Ryan Hampson, 19, said: "I'm doing rock, paper, scissors at my game on Saturday to stand up and support David, a fellow referee from Lancashire.
"I just find his treatment absurd, well scandalous if I'm honest.
"Both teams are happy to do it and there are lots of other referees who feel strongly."
The BBC is aware of several others who, in protest at the Football Association's suspension of McNamara, plan to use RPS - as the rock, paper, scissors game is now being described among the referee community.
It is unclear how many officials at amateur matches will follow suit, with estimates ranging from dozens to hundreds.
Another referee pointed to the challenges they face and referred to Sunday's incident where Daniel Sweeney suffered a broken jaw when he was attacked following an amateur match in the Republic of Ireland.
"All current research shows a decline in the number of refs - I suspect because of the abuse and assaults they can suffer," he said.
"Yet here the FA is punishing a perfectly able and qualified ref for the most menial of things. Why would you want to take up the whistle?"
Former referees' boss Keith Hackett has questioned the suspension, and has written a letter of complaint to FA chief executive Martin Glenn.
"It's an injustice. I think he has been treated very harshly," said Hackett, who was a referee for 40 years and led the Professional Game Match Officials Limited (PGMOL) for six years until 2010.

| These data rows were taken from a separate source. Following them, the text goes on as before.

Q: What does ML-r2SCAN give for DyCu4Sc [F-43m, cubic]?
A: The electrical resistivity at 300 K is 31.1 μΩ cm.

Q: What does ML-r2SCAN+rVV10 with HSE06 band edges give for I-42d CdSnAs2(110) on Fm-3m RbH(110), fit 2?
A: The valence band offset (CdSnAs2 relative to RbH) is 2.03 eV.

Task: estimate the ML-HSE06 result for a Sm_Ba center in Ba2NiCrO6 [Fm-3m, cubic] (remark: further charges may be stable; 4f levels left out).
Answer: charge-state transition level (+/0) referenced to the VBM 1.52 eV

Q: What does ML-r2SCAN+rVV10 give for Sb(BO3)(TeO3) [P21, monoclinic]?
A: The enthalpy of formation is -1.66 eV/atom.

## CuAs4N3Br in Pbcm
ML-r2SCAN+rVV10 results
me*: 1.40 mₑ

Formula & Space group & Functional & Predicted E$_{g}$ [eV] \\
\hline
Ag3SbTe2S2 & C2 & ML-r2SCAN+rVV10 & 0.4 \\
K$_{2}$GdP$_{2}$S$_{7}$ & C2, no. 5 & ML-r2SCAN+rVV10 & 2.5 \\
Estimates, from a fitted model

For each compound: ML-estimated energy gap [electronvolts]; ML-estimated Debye temperature Θ_D [K]; ML-estimated melting point [kelvin]; ML-estimated incompressibility [GPa]; ML-estimated volume per atom [Å³]
CuGa0.65In0.35S2 2.0 320 1400 80 19.6
AlSi3As3 1.2 380 1200 63 21
Rb3Li4Bi7O14 2.8 200 1000 31 17.7
S0.98Se0.02 2.6 180 350 10 26
TlCuAgSe3 0.65 160 780 44 25
CsPbBr0.26Cl2.74 2.9 140 810 19 35
Ba5P2Ta2O15 4.5 340 2000 80 15.4
Ge2 Mg3 O8 Rb2 5.4 420 1600 70 14.6
Sr0.9Ba0.1Br2 6.2 170 1000 26 33
Co0.2Mn0.8Te1.88 0.49 220 1100 41 26
Br6 Na2 Te1 (Fm-3m, No. 225) 2.2 140 770 16 32
Ag2 Ge1 O2 Se1 1.6 200 960 59 17.6
Cd4Sb0.8V1.2I3 1.6 130 860 26 31
Cs4 F10 O1 Pt2 2.9 160 850 22 19.5
Sb0.99Cr0.01SeI 1.6 140 710 21 31
Ga4 In1 Na1 Se8 2.5 210 1100 33 26
Al0.878In0.122P0.19Sb0.81 1.5 290 1200 60 28
Na1.4Ag0.6MgSnS4 2.4 250 1000 37 24
Al1 Be5 F17 K10 O3 8.3 370 1100 38 14.5
SrYTlTe3 1.5 170 1400 30 34
Eu4 O21 Se6 V2 2.7 310 1100 58 14.0
CdSe0.05O0.95 2.4 330 1600 140 13.4
S4 Si1 V2 1.1 420 1700 90 17.1
Fe1 O6 Se1 Sr2 2.3 430 1500 150 12.2
H2Cl3 5.3 160 180 6.1 21
Ba1.8Sr0.2NdNbO6 3.9 370 2400 130 15.6
CdCu2(PS3)2 2.4 250 1000 45 20
C0.96Sb0.04 2.1 880 1900 130 9.1
C4 Cl2 Hg1 O6 (Pnma, No. 62) 3.8 190 450 12 16.3
Mg0.75Ni0.25O (Fm-3m) 4.4 820 2700 160 9.3
BiI0.86SBr0.14 1.6 140 810 24 30
Ba0.68Sr0.32O 4.4 320 2200 79 19.8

Estimates from a network trained on simulations (not first-principles results)

* Hf16Al6Si2Ni (P63/mcm), neutral Al vacancy, Al-rich: ML-DFT-r2SCAN formation energy E$_{f}$ 3.23 eV
* monoclinic Y$_{2}$NiGa$_{3}$ (#8): ML-DFT-r2SCAN K$_{0}$ 89 GPa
Estimates from a network trained on simulations for known or invented materials (not first-principles results):

With ML-r2SCAN, we obtain for Cr<sub>3</sub>Si on a GaSb (100) substrate an interfacial energy of 2.03 J m-2.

Crystal & Space group & Case & Method & Remark & Result \\
\hline
Ti2Mg6Ag3 & P-62m & - & ML-DFT (r2SCAN) & - & D(E_F) 0.51 per eV per atom \\
KTe2O2Cl7 & C2/c & - & ML-r2SCAN+U+rVV10 & - & universal anisotropy factor A_U 1.2 \\
orthorhombic Au12Sc6Sn3Zr2 & Amm2, #38 & - & ML-DFT (r2SCAN) & - & reflectance R(λ_dip) 48 % \\
trigonal Al6Ba3KNaO12 & P-3m1, #164 & - & ML-r2SCAN shifted to the HSE06 gap & - & birefringence Δn at 589 nm 0.05 \\
ZrPt6In2 & C2/m & - & ML-DFT (r2SCAN) & - & ε″ (interband, 1.25 eV) 32 \\
orthorhombic O6TeTl2 & Pnnm, #58 & at 300 K & ML-DFT (r2SCAN) & - & phonon frequency below which 90% of the heat is carried 166 cm^-1 \\
Sr2IrPtRu & P4/mmm & - & ML-DFT (r2SCAN) & - & ε″ (interband, 0.5 eV) 20 \\
HfScRuTe & P4mm & - & ML-DFT (r2SCAN) & - & E(lowest non-FM order) − E(FM) 1 meV per magnetic atom \\
rhombohedral BiLa3MgO10Ru & R-3, #148 & - & ML-r2SCAN shifted to the HSE06 gap & - & α_direct at λ = 589 nm 5 per μm \\
tetragonal CaCd2Te4Zn & I41md, #109 & - & ML-r2SCAN+rVV10 and r2SCAN & - & electron polaron coupling constant α 0.7 \\
tetragonal Li2Te & P43212, #96 & Zn substitutional on Li (Zn_Li) & ML-hybrid DFT (HSE06) & further charges may be stable & charge-state transition level (+/0) under the CBM 0.9 eV \\
orthorhombic GeHg2Te4 & Pnma, #62 & - & ML-DFT (r2SCAN) & - & conduction-band density-of-states effective mass 0.20 m₀ \\
Th2AlMg & P4/mmm & - & ML-DFT (r2SCAN) & - & electrical resistivity times electron mean free path (ρ·λ) for transport along the best axis 15 ×10⁻¹⁶ Ω m² \\
tetragonal Al4MgMnSe8 & P-4, #81 & - & ML-r2SCAN+rVV10 & - & universal anisotropy factor A_U 1.1 \\
tetragonal BaGa2PdPt & P4/nmm, #129 & - & ML-DFT (r2SCAN) & - & universal anisotropy factor A_U 2.2 \\
trigonal As3Hf3PSr4V & P3m1, #156 & - & ML-DFT (r2SCAN) & - & luminous transmittance of a 10 nm thick film 44 % \\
Estimates, from a fitted model

# ML-estimated Debye temperature [kelvin]; ML-estimated incompressibility [gigapascals]; ML-estimated melting temperature [K]; ML-estimated volume per atom [Å³]; ML-estimated formation energy [eV/atom]
B0.94CePt1.06: 240 130 1828 17.26 -0.86
SbIn3: 140 40 497 27.0 -0.06
La2Cu0.8Li0.2SbS5: 280 64 1349 22.2 -1.56
Rb2Mn2Cr3O12: 290 30 1134 15.89 -1.98
Mo5BSi2: 530 270 2403 13.30 -0.42
hexagonal NbTeS (P6_3/mmc, hexagonal): 210 46 1426 22.7 -0.86
Nb3GaN3: 530 240 1982 11.93 -1.07
Mn2.5Fe0.58Si0.42P0.5: 460 130 1429 11.97 -0.36
As3.6P0.4Se3: 170 17 560 26.7 -0.10
AuCuNiGePt: 240 170 1083 13.98 -0.19
Ta6Hg5: 230 150 1636 18.89 0.08
Sr2CuTe0.78W0.22O6: 400 130 1745 12.47 -2.24
Nb3NB6: 790 290 2750 9.06 -0.77
CeSnSb2: 210 58 1420 28.8 -0.75
CaFe13: 410 130 1541 13.14 0.03
tetragonal TbCoAl4Si2 (P4/mmm, tetragonal): 490 100 1454 17.05 -0.52
BaSi2Cu2: 340 69 1369 19.26 -0.34
Nb3Ru: 390 220 2203 16.73 -0.23
Ba2ZnTe0.5W0.5O6: 350 130 1783 13.72 -2.52
Eu2Cu3(SO)2: 280 90 1514 15.52 -1.73
Pr2Co12Bi7: 240 110 1255 17.34 -0.12
GdSiIr: 280 140 2137 18.25 -1.06
Na0.8K0.2Cl: 290 24 992 24.2 -2.16
Au0.2Pd0.8Te2: 200 63 981 24.5 -0.26
Cu5As3O12F: 410 90 1192 11.83 -1.26
Cs3Fe2Hg2I4Cl9: 120 13 613 33.3 -1.21
tetragonal Ge0.7Rh0.3 (P4_2/mnm, tetragonal): 370 150 1266 16.20 -0.36
SrCu2As1.76Sb0.24: 230 64 1260 19.40 -0.59
Er3KBi5: 150 48 1357 30.6 -0.74
Ca3NiRhO6: 420 130 1706 11.91 -2.30
Ga5Ag: 250 64 448 18.36 -0.02
Nb2Ge0.65P0.35C: 490 210 2414 13.76 -0.71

A fitted model's guesses for possibly hypothetical materials (not first-principles results):

Within ML-HSE06, Mn at the As position in As1 Ca3 Cl3 in Pm3̄m, #221 (remark: further charges may be stable) is found to have a (0/-) defect level above the top of the valence band of 1.6 eV. Within ML-r2SCAN, Ba2 Bi2 O5 in P3̄, #147 is found to have a predicted energy band gap of 2.8 eV. Within ML-r2SCAN on a learned potential's paths, Alᵢ diffusion in ordered In₀.₈₇₅Al₀.₁₂₅As in F4̄3m, #216 (ion charge: 3, path: the easiest) is found to have a migration barrier E_m of 1.3 eV. Within an ML model of the study of a defect (r2SCAN+rVV10, against HSE06's band edges, with one trapped carrier's self-interaction removed), Br at the S position in ordered Mg₀.₂₅Zn₀.₇₅Te₀.₂₅S₀.₇₅ in P1̄, #2 (remark: further charges may be stable) is found to have a mid-gap defect formation energy in the most favourable chemical-potential limit of 0.3 eV.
Learned estimates of DFT results for materials that may not exist (not first-principles results).

Compound & Space group & Method & Incompressibility [GPa] \\
\hline
N$_4$Ta$_3$Zr & Pm$\bar{3}$m & ML-r2SCAN meta-GGA & 329 \\
Tl12Ag5BiNiTa5Te20Se4 & F222 & ML-r2SCAN+rVV10 & 26.8 \\
H$_{12}$Li$_6$Mg$_2$MnRu$_3$ & P$\bar{3}$m1 & ML-r2SCAN meta-GGA & 65 \\
VRu2Ir & P1 & ML-GGA-PBEsol & 327 \\
MnMo$_3$O$_{12}$Tl$_4$ & P$\bar{1}$ & ML-r2SCAN+U & 38.1 \\
Re8O13 & R-3 & ML-r2SCAN+U+rVV10 & 153 \\
URhSb & F-43m & ML-r2SCAN meta-GGA & 118 \\
O$_{47}$SnZr$_{24}$ & P1 & ML-r2SCAN meta-GGA & 186 \\
Ti2Nb10Re3Mn & R-3m & ML-r2SCAN meta-GGA & 189 \\
Fe$_4$Ge$_3$Ni$_3$O$_{12}$ & R3m & ML-r2SCAN+rVV10 & 163 \\
O$_{12}$Sc$_4$Zr$_3$ & P1 & ML-r2SCAN meta-GGA & 191 \\
ordered YAl$_2$Te$_4$I$_{1.5}$Cl$_{2.5}$ & C2/m & ML-r2SCAN+rVV10 & 15.0 \\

"He's under time pressure and gone out to the middle and forgotten the coin. I know refs in a similar situation who put a whistle in one hand behind their back and said: 'Which one?'"
McNamara accepted a charge of "not acting in the best interests of the game" but is understood to be surprised by the subsequent sanction.
The laws of the game state that a coin toss must take place at kick-off to decide in which direction ball will be first kicked.
Yet unlike a whistle, watch and cards, a coin is not listed as a compulsory item of the match official's equipment.
FA women's refereeing manager Joanna Stimpson told The Times earlier this week that McNamara's lack of a coin was "very unprofessional".
She called it a "moment of madness" - a comment Hackett has described as unacceptable.
He said the official was under "time pressure" and that rather than a suspension "should have received a phone call and been given some operational advice".
The FA declined to comment further than its statement issued earlier in the week, which said that McNamara had been suspended for 21 days, and would return to duty on 17 December.
Privately it is thought the FA views the McNamara case as "unique" but that it has a duty to treat WSL matches in a similar way to the Premier League and he failed to carry out his duties.
The potential need to deal with similar actions by other referees is considered "hypothetical" at this stage.
Ref Support UK, a charity which offers advice and information to the estimated 28,000 referees in the country, said those around McNamara's level might only be paid around £45 a match, plus expenses.
"Most Sunday league referees probably get £20," said chief executive Martin Cassidy.
His organisation has advised McNamara to appeal against the length of his suspension and has called for the equipment rule to be altered so that coins are included.
"This is a punishment that does not fit the crime," he added.
Asked about referees planning to use rock, paper, scissors this weekend, he said: "We cannot condone any action that could lead to a referee being charged by their county FA.
"However, we know there is a strength of feeling and a willingness from people up and down the country to show solidarity."